TEXT SEGMENT »
[Start of Attachment]

Well, we’ve reached a new low in the 2016 election campaign — a campaign that already has set so many new lows, it’s hard to imagine how we can go any lower without breaking into the Earth’s molten interior and immolating ourselves.

I refer to the recording of Donald Trump and a brainless Hollywood social climber named Billy Bush (cousin to Jeb!) in which Trump yet again proves he has no respect for women, period, and prompted such national outrage he decided the only way to respond was to dredge up the sex-addicted antics of Hillary Clinton’s husband.

To punctuate this attempt at political distraction and redirection, he dragged out of the dark corners of anti-Clinton agitation four women, three of whom claimed back in the 1990s that former President Bill Clinton had sexually molested or raped them, and a fourth, Kathy Shelton, who hates Hillary because she defended a man accused of raping Shelton in 1975, when she was 12 years old.



About the three purported sexual victims of Bill’s predations, more later.

But in Shelton’s case, I find it odd that there has been very little attention to the fact that Hillary Clinton was appointed to represent the accused man, by a judge who acceded to the defendant’s request for a female public defender.




Shelton, I should say, should not be denied her anger over being raped (although her assailant pleaded guilty to a lesser charge, according to The Washington Post), but the plain fact is that legally speaking, everyone accused of a crime is guaranteed representation by an attorney if they want one.

And as one who has covered innumerable court hearings and trials, I can tell you that defendants who can’t afford a private attorney usually jump at the chance of a free one, and it seems that in this instance Hillary is guilty of nothing but doing the job that was handed to her and doing it well.

[End of Attachment]

PROBLEM 1 » Say whether each statement agrees with the column on the 2016 election campaign, answering yes or no and quoting the words that decide it: (a) Kathy Shelton was 12 years old at the time of the 1975 rape. (b) Hillary Clinton volunteered to represent the accused man. (c) Shelton's assailant was convicted of rape at trial.
PROBLEM 2 » According to the column on the 2016 election campaign, what request from the defendant did the judge grant?

STUDY MATERIAL »
[Start of Attachment]

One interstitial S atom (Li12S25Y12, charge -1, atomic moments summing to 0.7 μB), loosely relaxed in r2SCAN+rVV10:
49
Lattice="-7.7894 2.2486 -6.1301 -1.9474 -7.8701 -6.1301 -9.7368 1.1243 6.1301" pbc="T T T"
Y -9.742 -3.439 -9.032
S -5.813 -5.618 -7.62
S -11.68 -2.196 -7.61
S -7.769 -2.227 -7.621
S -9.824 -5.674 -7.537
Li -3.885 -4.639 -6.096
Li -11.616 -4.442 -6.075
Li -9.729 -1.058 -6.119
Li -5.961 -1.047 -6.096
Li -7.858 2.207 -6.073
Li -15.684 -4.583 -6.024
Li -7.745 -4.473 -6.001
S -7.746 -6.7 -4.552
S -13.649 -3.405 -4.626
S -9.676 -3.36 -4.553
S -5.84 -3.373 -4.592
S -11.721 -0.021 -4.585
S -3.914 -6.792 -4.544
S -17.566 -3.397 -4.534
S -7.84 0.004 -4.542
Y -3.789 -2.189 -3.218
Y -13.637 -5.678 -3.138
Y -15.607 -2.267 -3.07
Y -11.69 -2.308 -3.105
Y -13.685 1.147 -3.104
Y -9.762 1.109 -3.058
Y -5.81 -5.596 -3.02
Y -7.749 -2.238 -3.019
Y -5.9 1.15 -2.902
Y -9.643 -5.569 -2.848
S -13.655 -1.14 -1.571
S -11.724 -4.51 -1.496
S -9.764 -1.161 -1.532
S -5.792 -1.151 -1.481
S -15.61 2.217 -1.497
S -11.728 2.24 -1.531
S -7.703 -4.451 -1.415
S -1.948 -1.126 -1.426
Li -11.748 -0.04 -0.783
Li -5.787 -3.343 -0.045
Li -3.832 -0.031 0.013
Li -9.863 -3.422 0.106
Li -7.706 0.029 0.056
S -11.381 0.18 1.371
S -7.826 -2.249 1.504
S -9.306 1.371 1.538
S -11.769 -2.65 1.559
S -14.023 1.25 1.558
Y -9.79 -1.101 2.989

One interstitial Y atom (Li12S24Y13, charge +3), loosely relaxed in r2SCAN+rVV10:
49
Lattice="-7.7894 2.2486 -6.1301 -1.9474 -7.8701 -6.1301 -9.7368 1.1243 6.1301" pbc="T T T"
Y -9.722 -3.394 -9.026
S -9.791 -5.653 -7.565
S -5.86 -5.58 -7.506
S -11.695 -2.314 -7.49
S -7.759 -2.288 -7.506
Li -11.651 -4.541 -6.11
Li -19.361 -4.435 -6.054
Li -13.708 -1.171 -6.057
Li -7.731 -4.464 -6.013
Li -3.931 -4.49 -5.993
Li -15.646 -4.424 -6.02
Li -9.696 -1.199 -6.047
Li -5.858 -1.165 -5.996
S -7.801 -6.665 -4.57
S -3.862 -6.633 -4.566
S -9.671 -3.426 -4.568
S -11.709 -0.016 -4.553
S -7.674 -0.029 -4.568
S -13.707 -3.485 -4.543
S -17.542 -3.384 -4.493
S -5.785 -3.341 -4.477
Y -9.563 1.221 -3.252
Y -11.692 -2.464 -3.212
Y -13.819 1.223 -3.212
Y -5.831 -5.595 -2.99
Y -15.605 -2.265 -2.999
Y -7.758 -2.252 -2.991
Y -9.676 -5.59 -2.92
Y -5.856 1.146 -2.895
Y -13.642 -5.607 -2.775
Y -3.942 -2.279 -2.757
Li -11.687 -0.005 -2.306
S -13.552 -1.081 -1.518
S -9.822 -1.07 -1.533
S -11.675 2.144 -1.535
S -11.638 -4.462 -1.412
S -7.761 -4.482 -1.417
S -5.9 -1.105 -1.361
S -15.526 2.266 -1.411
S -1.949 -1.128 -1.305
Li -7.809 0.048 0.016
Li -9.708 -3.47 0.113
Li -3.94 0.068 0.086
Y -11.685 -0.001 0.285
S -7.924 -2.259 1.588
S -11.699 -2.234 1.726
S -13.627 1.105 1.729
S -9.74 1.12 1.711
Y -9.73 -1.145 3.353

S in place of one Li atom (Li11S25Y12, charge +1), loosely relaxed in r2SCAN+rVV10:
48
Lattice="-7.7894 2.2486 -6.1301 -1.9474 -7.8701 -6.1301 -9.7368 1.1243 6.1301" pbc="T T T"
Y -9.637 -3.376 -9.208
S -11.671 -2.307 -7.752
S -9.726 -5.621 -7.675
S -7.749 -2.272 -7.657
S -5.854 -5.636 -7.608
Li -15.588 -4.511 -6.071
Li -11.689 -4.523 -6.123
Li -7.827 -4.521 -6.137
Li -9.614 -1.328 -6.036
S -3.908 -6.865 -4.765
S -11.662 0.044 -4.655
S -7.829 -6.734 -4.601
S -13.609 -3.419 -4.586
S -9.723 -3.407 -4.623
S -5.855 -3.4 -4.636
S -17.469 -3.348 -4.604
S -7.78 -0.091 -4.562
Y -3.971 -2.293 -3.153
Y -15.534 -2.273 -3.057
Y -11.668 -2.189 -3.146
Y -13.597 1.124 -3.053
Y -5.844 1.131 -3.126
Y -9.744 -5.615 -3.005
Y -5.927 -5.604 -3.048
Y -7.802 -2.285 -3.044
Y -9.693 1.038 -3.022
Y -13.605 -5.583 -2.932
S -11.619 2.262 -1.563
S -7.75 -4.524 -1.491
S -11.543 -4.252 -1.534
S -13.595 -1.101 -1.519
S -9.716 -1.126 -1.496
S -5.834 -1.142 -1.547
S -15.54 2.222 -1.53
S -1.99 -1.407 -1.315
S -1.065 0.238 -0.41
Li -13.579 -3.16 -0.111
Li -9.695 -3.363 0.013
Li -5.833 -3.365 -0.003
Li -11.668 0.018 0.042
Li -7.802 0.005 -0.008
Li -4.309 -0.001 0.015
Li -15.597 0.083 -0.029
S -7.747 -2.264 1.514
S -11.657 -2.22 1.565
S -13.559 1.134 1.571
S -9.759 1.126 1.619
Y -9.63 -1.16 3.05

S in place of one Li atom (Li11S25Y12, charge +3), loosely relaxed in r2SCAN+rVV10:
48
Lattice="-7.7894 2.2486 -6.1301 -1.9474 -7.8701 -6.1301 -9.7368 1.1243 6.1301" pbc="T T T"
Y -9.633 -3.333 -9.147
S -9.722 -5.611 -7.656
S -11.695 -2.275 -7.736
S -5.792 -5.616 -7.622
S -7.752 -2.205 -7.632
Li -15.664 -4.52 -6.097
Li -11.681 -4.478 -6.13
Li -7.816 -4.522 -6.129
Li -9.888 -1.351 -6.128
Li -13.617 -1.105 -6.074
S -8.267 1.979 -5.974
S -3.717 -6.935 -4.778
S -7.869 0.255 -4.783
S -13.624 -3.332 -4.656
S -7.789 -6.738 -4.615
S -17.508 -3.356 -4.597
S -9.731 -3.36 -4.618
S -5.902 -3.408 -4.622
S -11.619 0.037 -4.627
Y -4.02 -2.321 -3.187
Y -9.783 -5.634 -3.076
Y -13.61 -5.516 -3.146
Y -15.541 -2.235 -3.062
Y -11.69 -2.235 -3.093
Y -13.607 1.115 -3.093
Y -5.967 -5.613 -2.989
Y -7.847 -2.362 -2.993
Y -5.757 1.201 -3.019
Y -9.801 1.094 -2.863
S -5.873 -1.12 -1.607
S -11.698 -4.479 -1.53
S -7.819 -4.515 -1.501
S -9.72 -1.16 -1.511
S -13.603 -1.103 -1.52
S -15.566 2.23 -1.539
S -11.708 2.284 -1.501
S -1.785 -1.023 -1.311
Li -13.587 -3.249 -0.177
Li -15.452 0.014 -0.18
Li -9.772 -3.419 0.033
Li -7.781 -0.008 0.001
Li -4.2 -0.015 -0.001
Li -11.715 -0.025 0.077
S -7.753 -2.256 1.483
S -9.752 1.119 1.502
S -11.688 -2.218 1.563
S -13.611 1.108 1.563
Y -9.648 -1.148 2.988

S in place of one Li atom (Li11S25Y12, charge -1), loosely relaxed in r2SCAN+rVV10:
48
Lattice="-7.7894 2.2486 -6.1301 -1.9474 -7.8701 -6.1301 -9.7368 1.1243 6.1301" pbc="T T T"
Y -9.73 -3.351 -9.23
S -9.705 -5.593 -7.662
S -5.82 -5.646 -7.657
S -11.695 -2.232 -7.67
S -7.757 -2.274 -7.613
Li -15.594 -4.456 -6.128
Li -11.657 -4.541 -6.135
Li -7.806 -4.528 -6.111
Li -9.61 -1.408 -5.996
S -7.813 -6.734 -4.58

[End of Attachment]
[Start of Attachment]

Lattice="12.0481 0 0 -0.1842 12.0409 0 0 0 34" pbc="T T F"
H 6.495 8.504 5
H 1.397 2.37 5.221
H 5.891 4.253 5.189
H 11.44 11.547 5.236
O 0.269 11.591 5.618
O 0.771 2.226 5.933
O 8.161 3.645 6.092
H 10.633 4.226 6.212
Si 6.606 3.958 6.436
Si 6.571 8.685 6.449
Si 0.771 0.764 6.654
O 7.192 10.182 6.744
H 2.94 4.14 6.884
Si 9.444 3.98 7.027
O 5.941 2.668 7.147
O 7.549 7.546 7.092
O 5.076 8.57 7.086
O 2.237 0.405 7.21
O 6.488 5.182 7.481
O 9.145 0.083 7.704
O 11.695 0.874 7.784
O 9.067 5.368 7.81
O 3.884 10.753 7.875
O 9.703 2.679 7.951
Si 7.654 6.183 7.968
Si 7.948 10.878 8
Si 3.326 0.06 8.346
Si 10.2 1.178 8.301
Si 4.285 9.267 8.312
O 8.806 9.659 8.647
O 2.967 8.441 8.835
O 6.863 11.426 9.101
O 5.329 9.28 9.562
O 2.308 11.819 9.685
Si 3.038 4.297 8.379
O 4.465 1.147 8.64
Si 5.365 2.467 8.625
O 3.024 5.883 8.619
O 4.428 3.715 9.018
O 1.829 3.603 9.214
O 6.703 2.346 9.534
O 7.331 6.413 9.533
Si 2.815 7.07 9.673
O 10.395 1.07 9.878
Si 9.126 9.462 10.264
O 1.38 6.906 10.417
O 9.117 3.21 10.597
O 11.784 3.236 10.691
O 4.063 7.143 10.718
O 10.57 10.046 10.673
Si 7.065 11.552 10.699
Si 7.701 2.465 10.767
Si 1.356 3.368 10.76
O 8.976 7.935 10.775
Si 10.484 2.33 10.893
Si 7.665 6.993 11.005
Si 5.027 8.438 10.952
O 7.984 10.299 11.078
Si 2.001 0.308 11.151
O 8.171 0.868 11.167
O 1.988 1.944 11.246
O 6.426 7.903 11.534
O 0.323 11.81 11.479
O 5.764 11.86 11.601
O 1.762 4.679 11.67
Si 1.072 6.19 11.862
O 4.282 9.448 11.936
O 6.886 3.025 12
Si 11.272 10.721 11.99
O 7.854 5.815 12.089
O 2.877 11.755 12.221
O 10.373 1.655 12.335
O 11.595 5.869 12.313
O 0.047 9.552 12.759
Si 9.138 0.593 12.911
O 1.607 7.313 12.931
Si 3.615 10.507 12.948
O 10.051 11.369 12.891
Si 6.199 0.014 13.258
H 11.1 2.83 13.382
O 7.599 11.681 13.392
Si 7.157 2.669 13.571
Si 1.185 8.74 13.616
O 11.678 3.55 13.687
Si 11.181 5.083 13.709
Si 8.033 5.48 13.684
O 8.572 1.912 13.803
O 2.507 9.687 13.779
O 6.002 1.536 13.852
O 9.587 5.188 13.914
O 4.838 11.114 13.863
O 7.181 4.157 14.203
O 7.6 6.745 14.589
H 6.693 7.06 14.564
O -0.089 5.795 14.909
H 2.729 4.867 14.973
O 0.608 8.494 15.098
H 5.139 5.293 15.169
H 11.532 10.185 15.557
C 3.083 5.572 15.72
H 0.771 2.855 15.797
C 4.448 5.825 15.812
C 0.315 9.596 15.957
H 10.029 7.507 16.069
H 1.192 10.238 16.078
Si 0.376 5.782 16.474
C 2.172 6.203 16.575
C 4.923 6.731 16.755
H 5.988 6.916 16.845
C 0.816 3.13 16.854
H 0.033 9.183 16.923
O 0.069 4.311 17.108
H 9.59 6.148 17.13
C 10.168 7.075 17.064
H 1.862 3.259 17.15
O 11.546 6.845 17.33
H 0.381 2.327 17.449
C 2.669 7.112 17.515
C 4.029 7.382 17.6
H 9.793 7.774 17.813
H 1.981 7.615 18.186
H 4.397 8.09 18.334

[End of Attachment]
[Start of Attachment]

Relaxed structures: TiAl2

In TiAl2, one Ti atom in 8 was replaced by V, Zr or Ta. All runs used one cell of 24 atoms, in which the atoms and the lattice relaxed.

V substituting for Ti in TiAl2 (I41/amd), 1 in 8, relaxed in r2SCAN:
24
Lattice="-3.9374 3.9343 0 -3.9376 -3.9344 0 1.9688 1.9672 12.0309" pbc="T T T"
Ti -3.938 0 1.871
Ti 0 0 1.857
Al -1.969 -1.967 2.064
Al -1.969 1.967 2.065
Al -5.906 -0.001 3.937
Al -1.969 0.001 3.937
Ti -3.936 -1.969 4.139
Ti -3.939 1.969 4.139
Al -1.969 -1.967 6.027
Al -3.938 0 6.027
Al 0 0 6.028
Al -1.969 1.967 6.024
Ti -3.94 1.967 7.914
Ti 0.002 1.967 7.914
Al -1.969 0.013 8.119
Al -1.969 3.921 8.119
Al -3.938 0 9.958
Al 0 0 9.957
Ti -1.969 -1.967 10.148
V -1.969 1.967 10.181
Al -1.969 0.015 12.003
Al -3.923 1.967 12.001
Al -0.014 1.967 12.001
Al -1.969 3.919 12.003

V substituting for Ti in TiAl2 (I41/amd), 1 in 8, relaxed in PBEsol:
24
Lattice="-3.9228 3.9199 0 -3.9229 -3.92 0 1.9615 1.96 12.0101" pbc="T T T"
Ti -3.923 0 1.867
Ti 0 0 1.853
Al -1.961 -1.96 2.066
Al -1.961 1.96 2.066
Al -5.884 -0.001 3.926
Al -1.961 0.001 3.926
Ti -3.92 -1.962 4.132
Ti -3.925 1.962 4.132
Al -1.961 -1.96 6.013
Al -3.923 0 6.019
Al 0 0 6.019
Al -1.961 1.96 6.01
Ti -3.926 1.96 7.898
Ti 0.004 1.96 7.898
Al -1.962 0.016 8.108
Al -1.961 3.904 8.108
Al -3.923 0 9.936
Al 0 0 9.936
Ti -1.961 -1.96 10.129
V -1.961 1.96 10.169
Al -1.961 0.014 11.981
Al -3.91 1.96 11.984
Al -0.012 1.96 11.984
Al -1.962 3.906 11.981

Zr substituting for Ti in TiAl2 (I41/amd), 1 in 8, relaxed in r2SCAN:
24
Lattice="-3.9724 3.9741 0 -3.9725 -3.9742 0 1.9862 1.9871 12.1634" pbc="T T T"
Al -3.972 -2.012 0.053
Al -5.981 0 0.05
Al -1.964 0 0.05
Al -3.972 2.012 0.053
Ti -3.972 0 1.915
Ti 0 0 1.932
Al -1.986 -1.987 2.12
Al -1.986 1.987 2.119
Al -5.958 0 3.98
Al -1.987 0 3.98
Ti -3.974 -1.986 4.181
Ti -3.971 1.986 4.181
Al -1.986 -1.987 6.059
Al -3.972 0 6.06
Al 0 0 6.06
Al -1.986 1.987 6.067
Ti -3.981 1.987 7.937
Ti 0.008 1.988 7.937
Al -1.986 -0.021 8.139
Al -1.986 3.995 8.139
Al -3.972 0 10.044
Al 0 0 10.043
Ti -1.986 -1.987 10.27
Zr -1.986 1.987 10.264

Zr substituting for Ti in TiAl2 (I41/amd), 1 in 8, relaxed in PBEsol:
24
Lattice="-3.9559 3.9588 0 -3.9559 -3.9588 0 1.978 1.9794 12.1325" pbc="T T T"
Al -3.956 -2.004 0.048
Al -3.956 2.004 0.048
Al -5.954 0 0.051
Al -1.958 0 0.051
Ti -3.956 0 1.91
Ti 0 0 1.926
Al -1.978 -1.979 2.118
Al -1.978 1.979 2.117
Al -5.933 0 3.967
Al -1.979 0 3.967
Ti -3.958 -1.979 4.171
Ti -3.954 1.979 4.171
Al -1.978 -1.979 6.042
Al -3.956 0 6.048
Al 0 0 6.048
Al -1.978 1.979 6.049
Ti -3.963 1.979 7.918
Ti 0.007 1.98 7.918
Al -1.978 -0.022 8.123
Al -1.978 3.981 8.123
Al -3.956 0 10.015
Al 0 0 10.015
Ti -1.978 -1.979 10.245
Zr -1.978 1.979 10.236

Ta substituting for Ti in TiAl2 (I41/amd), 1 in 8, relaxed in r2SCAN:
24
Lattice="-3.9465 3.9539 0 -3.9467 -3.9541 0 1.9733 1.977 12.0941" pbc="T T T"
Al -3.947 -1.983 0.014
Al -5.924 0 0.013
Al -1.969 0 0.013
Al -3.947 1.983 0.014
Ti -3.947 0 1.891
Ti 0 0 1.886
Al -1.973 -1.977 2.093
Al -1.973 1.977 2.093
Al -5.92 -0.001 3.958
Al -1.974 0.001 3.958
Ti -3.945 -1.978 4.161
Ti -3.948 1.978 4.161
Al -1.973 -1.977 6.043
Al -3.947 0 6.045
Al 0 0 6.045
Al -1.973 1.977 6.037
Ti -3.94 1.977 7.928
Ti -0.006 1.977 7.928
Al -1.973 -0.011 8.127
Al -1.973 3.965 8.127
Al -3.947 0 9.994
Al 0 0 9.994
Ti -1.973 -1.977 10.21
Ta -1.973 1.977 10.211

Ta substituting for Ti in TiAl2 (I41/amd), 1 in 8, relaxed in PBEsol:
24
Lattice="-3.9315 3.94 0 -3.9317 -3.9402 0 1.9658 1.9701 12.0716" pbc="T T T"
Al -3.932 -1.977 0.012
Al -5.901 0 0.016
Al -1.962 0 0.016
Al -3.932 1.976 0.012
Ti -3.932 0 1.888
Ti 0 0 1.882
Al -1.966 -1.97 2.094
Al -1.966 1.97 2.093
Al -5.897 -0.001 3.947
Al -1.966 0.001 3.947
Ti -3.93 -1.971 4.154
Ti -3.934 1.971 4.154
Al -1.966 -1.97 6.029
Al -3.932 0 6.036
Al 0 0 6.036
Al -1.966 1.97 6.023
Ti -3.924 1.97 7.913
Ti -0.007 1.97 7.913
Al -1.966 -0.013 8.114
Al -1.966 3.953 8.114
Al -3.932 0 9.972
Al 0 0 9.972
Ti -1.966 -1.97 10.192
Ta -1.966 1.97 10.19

[End of Attachment]

EXERCISE RESULT 1 »
(a) Yes: "when she was 12 years old"
(b) No: "Hillary Clinton was appointed to represent the accused man"
(c) No: "her assailant pleaded guilty to a lesser charge"

EXERCISE RESULT 2 » The request for a female public defender.